Behind the scenes of enhancements to MoPub data

Tuesday, 17 November 2015

As a leading monetization solution for mobile app publishers, we’re excited to share some news about major infrastructure improvements on MoPub. We’ve been listening to the developer community and based on feedback we’ve received over the months, we’ve made MoPub better by equipping publishers with faster access to data and faster updates between our UI and ad server. This was an enormous technical feat, so we want to give you a deep dive on how we rebuilt two key pillars of our platform — the data pipeline and propagation pipeline.

      DATA PIPELINE

MoPub’s data pipeline is the backbone of core data tools and features including Publisher UI statistics and offline reports. Our data team has been invested in rebuilding our pipeline from the ground up to ensure it could scale as we grew, handle high traffic volumes, and give users faster access to more consistent data, available by 5am PT.

To make all this possible, we needed to overcome the challenges of our previous system, which was made up of multiple components (Hive data processing jobs, multiple Python based steps in post-processing, and migration of data to multiple sources that powered different features in our Publisher UI).

Stronger, more scalable systems

Leveraging the strength of Twitter’s infrastructure was foundational to overcome these challenges. Migrating into Twitter’s data center provided the scalable resources needed for our systems to be performant. Twitter’s technology stack includes tools for monitoring, job scheduling, and most importantly, access to Tsar — Twitter’s time series aggregation framework. Integrating with Tsar required rewriting our entire pipeline from Python and Hive to Scalding, which allowed us to combine all post-processing and data movement into one single pipeline. This migration to a single pipeline ensures consistency in our data.

Faster data availability

To reduce and resolve customer issues faster, we put in place a single batch job that runs hourly and outputs to multiple sources. Extensive analysis showed that the majority of our incoming log events are covered in a much shorter window than what we had running at the time. This gave us the flexibility to shorten our window, dramatically speeding up data availability and significantly reducing cost.

Speeding up reporting

To speed up report generation, we migrated from Postgres to a Vertica which is a data warehouse that helped scale our platform by supporting automatic sharding, compression, fast batch write, and fast SELECTs. By layering advanced data partitioning and segments on top of Vertica’s functionality, we were able to generate reports twice as fast.

     PROPAGATION PIPELINE

MoPub’s propagation pipeline is the caching hierarchy that connects our Publisher UI and ad server at a massive scale. We migrated to a brand new architecture that makes Publisher UI changes take effect faster (in less than one minute), ensures consistency between the Publisher UI and ad server, and eliminates ad server warm-up, in addition to simplifying our system and making it easier to maintain.

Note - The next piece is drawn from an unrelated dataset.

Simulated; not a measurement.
{"formula": "BaAgScSeS2", "space_group": "Cmcm", "property": "relaxed structure and formation energy", "method": {"name": "r²SCAN", "program": "dft", "known_error": "On compounds other than oxides and halides in our tests, it missed measured formation enthalpies by 0.06 eV per atom and volumes by 1.6% on average. Its competing phases and elements may have used any of our builds. Put on one zero, their energies agreed within 0.13 meV per atom in nine of ten, but about one magnetic run in fifty ended in another state."}, "notes": ["A learned potential took the relaxation's first steps, and DFT finished it. No distortion of lower symmetry was looked for, except any that an order of spins or orbitals brings, so the crystal may be unstable against one.", "The hull is built from a list of measured and predicted phases of these elements, in the same method. Most of those were relaxed by a learned potential and then loosely by DFT, which in a few left the potential's cell as it was.", "In our tests the cohesive energies of 22 transition metals missed by 0.4 eV per atom on average, and a compound carries its elements' errors in proportion.", "Our list of phases has no other structure of this formula, so none was compared.", "r²SCAN puts Cu's and Ag's filled d levels too high, so such a compound's gap is typically 0.6 to 1.1 eV too narrow, and can close."], "structure": {"cell": {"a": 4.047, "b": 13.87, "c": 10.27}, "sites": [["Ag", "4c", 0, 0.463, 0.25], ["Ba", "4c", 0, 0.7563, 0.25], ["Sc", "4a", 0, 0, 0], ["Se", "4c", 0, 0.0794, 0.25], ["S", "8f", 0, 0.3743, 0.0427]], "relaxed_in": "r²SCAN", "before_relaxation": {"source": "a calculated one from the Open Quantum Materials Database", "space_group": "Cmcm", "cell": {"a": 4.062, "b": 14.006, "c": 10.3}, "sites": [["Ag", "4c", 0, 0.4648, 0.25], ["Ba", "4c", 0, 0.7581, 0.25], ["Sc", "4a", 0, 0, 0], ["Se", "4c", 0, 0.0814, 0.25], ["S", "8f", 0, 0.3751, 0.0428]]}}, "values": {"formation_energy_eV_per_atom": -1.694, "energy_above_hull_meV_per_atom": 94, "cohesive_energy_eV_per_atom": 4.59, "band_gap_eV": 1.39, "gap_is_direct": false, "least_direct_gap_eV": 1.5, "density_g_per_cm3": 4.99, "volume_Å3_per_atom": 24.02, "magnetic_order": "none", "dimensions_of_bonding": 3, "is_polar": false, "nearest_neighbours_Å": {"Ag–S": 2.46, "Ag–Se": 2.59, "Sc–S": 2.71, "Ba–Se": 3.18}, "neighbours": {"Ag": "2 S at 2.46 Å, 2 Se at 2.59 Å and 4 Sc at 3.31 Å [AgS₂Se₂ tetrahedron, angles 103 to 120°]", "Ba": "2 Se at 3.18 Å, 6 S (4 at 3.36 and 2 at 3.51 Å) and 2 Ag at 3.51 Å", "Sc": "4 S at 2.71 Å, 2 Se at 2.79 Å and 4 Ag at 3.31 Å [ScS₄Se₂ octahedron, angles 83 to 97°]", "Se": "2 Ag at 2.59 Å, 2 Sc at 2.79 Å and 2 Ba at 3.18 Å", "S": "1 Ag at 2.46 Å, 2 Sc at 2.71 Å and 3 Ba (2 at 3.36 and 1 at 3.51 Å)"}, "lowest_mixture_of_other_formulas": [{"formula": "BaSc2S4", "space_group": "Pnma", "share_of_atoms": 0.583, "formation_energy_eV_per_atom": -2.314, "structure_is_by_analogy": true}, {"formula": "BaAg2Se2", "space_group": "Pnma", "share_of_atoms": 0.417, "formation_energy_eV_per_atom": -1.051, "structure_is_by_analogy": true}], "energy_above_that_mixture_meV_per_atom": 94}, "notes_on_the_results": {"notes": ["Through its 2 Se and 2 S, Ag shares edges with 3 Ba and 4 Sc, and corners with 2 Ag (Ag–Se–Ag 103°) and 4 Ba. Through its 2 Se and 6 S, Ba shares faces with 2 Ba, edges with 3 Ag, 4 Ba and 6 Sc, and corners with 4 Ag and 4 Sc. Through its 2 Se and 4 S, Sc shares edges with 4 Ag, 6 Ba and 2 Sc, and corners with 4 Ba and 2 Sc (Sc–Se–Sc 134°).", "The formation energy is relative to fcc Ag, bcc Ba, hcp Sc (ferromagnetic in r²SCAN, unlike the real metal; the moments lower that metal by about 40 meV per Sc atom), trigonal Se and orthorhombic S₈.", "No moments survive from a start with parallel spins.", "The band gap is indirect, from Γ to the zone-boundary point k = (0, 1, 0). The least direct gap lies at the zone-boundary point k = (0, 1, 0). Here k is in the reciprocal axes of the conventional cell."]}, "run_times": {"relaxation_and_ground_state": ["The learned potential PET-MAD, first guess at the structure, which DFT may not use (12 atoms): 9 s on 4 vCPUs (AMD EPYC).", "r²SCAN single point, 2 runs (12 atoms): 17 s (144 k-points) and 22 s (48 k-points, spin-polarised) on 4 vCPUs (AMD EPYC).", "r²SCAN relaxation (12 atoms, 48 k-points, 5 steps): 22 s on 4 vCPUs (AMD EPYC).", "r²SCAN single point with band energies, 2 runs (12 atoms, 48 k-points): 14 s (bands at 8 k-points) and 24 s (bands at 52 k-points) on 4 vCPUs (AMD EPYC).", "Together these used 7.2 vCPU-minutes."]}}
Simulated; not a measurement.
{"formula": "Pu", "space_group": "P6_3/mmc", "property": "plasma frequency and Fermi velocity", "method": {"name": "r²SCAN", "program": "The DFT code and BoltzTraP2 26.3.1", "known_error": "In our tests on 28 metals, its plasma frequencies missed the measured ones by 13% in the median and were mostly too high, most of all in the magnets Fe and FeSn, at 1.7 and 2.6 times the measured."}, "notes": ["BoltzTraP2 interpolated the bands from 3084 irreducible k-points. The sums over the Fermi surface are at 300 K, without spin–orbit coupling, averaged over magnetic domains. The plasma frequency is Drude's, unscreened. All electrons are taken to have one mean free path λ, which isn't calculated. Correlations that make electrons heavier are left out.", "In reality an actinide's 5f bands are much changed by spin–orbit coupling and by correlation, which are left out, so these figures are only a rough guide wherever those bands reach the Fermi level.", "These are the figures of the magnetic order that is given, and can change much with that order.", "The remaining notes are on the crystal's structure and ground state.", "A partly filled 5f shell has several states in r²SCAN, and a calculation can end in one that is up to 0.1 eV per atom above the lowest, with another gap and another ranking of the magnetic orders. In our tests, r²SCAN's volumes for metals with moments on plutonium ran from 6% too small to 10% too large.", "The ground state's moments on plutonium are the spins alone, without the orbital moments that spin–orbit coupling brings. The real moments on plutonium, and their order, may be quite different, and in many such metals they vanish.", "DFT can miss strong correlation in the 5f bands of plutonium, so the real states at the Fermi level may be quite different.", "r²SCAN can give a metal moments that are too large, or that the real one lacks, and can choose the wrong order."], "caution": "The crystal's structure or ground state is in some doubt; see the notes after the results.", "structure": {"cell": {"a": 6.605, "c": 5.373}, "sites": [["Pu", "2c", "1/3", "2/3", 0.25], ["Pu", "6h", 0.831, 0.662, 0.25]], "relaxed_in": "r²SCAN", "starting_structure": "a calculated one from the Materials Project"}, "values": {"plasma_frequency_eV": 2.16, "rms_fermi_velocity_1e5_m_per_s": 1.44, "resistivity_times_mean_free_path_1e-16_ohm_m2": 17.5, "lowest_plasma_frequency_eV": 1.92, "highest_plasma_frequency_eV": 2.58, "resistivity_times_mean_free_path_along_best_axis_1e-16_ohm_m2": 13.4, "resistivity_times_mean_free_path_along_worst_axis_1e-16_ohm_m2": 20.6}, "ground_state": {"method": "r²SCAN", "program": "dft", "energy_above_hull_meV_per_atom": 55, "magnetic_order": "antiferromagnetic"}, "notes_on_the_results": {"notes": ["The plasma frequency is 1.92 eV in the ab plane and 2.58 along c, with a root mean square of 2.16. On their own k-mesh, these sums have 2.20 states per eV and atom at the Fermi level.", "The resistivity times λ is 20.6 × 10⁻¹⁶ Ω m² in the ab plane and 13.4 along c, with a harmonic mean of 17.5.", "The remaining notes are on the crystal's structure and ground state.", "The crystal's relaxation moved far from the starting structure.", "The crystal's relaxation began in space group P6_3/m with 8 atoms in the primitive cell, and ended within 0.03 Å of the higher symmetry of space group P6_3/mmc.", "The crystal lies 55 meV per atom above another structure of this formula, one from the Materials Project in space group C2/m.", "In its magnetic order, a distortion strains the crystal by up to 0.5% and shifts atoms by up to 0.10 Å, which is averaged out in the structure that is given."]}, "run_times": {"this_property": ["r²SCAN single point with band energies, 16 runs (8 atoms, 504 k-points, spin-polarised): from 1.8 min (bands at 72 k-points) to 3.4 min (bands at 514 k-points) on 16 vCPUs (AMD EPYC), summing to 41 min.", "BoltzTraP2, band interpolation and Boltzmann transport, 5 runs (8 atoms, 26 bands): from 7 s (72 irreducible k-points) to 66 s (3,084 irreducible k-points) on 4 vCPUs (AMD EPYC), summing to 1.8 min.", "Together these used 11 vCPU-hours."]}}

MoPub’s ad server processes about 335 billion monthly incoming ad requests. To make the required data more readily available to the ad server while minimizing both bandwidth and cost, we pre-package data in compressed morsels that contain all the information the ad server needs and store them in a distributed cache that supports very high reads per second.

Stronger, more responsive systems

We designed the new architecture so that publishers can serve ads from the first ad request by solving cache “warm up,” an industry-wide problem that causes ad serving failures for low-volume ad units. To do this, we migrated into Twitter’s distributed key value store, Manhattan. Manhattan doesn’t lose data, so the cache is always populated and is built to not drop an ad request. Manhattan also presents a holistic view of the data so we can propagate changes quickly with a single write.

Rock-solid cache consistency

To monitor and ensure rock-solid cache consistency, we built a self-repairing system that constantly compares data stored in our database with Manhattan. Inconsistencies are automatically detected, logged, and repaired. And since we simplified our system to one layer of cache with a single consistent view, there are no other copies of the data that could become inconsistent. To ensure eventual consistency of replicated data, developers building distributed systems should consider implementing a self-healing mechanism.

Publisher UI changes take effect faster

Finally, to propagate publisher UI changes to the ad server much faster, we optimized the Postgres queries involved so this now takes 10x fewer queries, and we achieved about a 100x increase in system throughput. This means that publisher UI changes take effect nearly instantaneously.

Looking ahead

As a rapidly growing platform, we continue to improve, and in some cases, redesign parts of our architecture and frameworks to be more performant, scalable, and reliable. These projects are foundational and enable us to ship products that help make our publisher partners more successful. We’re eager to continue improving our core technology with more updates to come.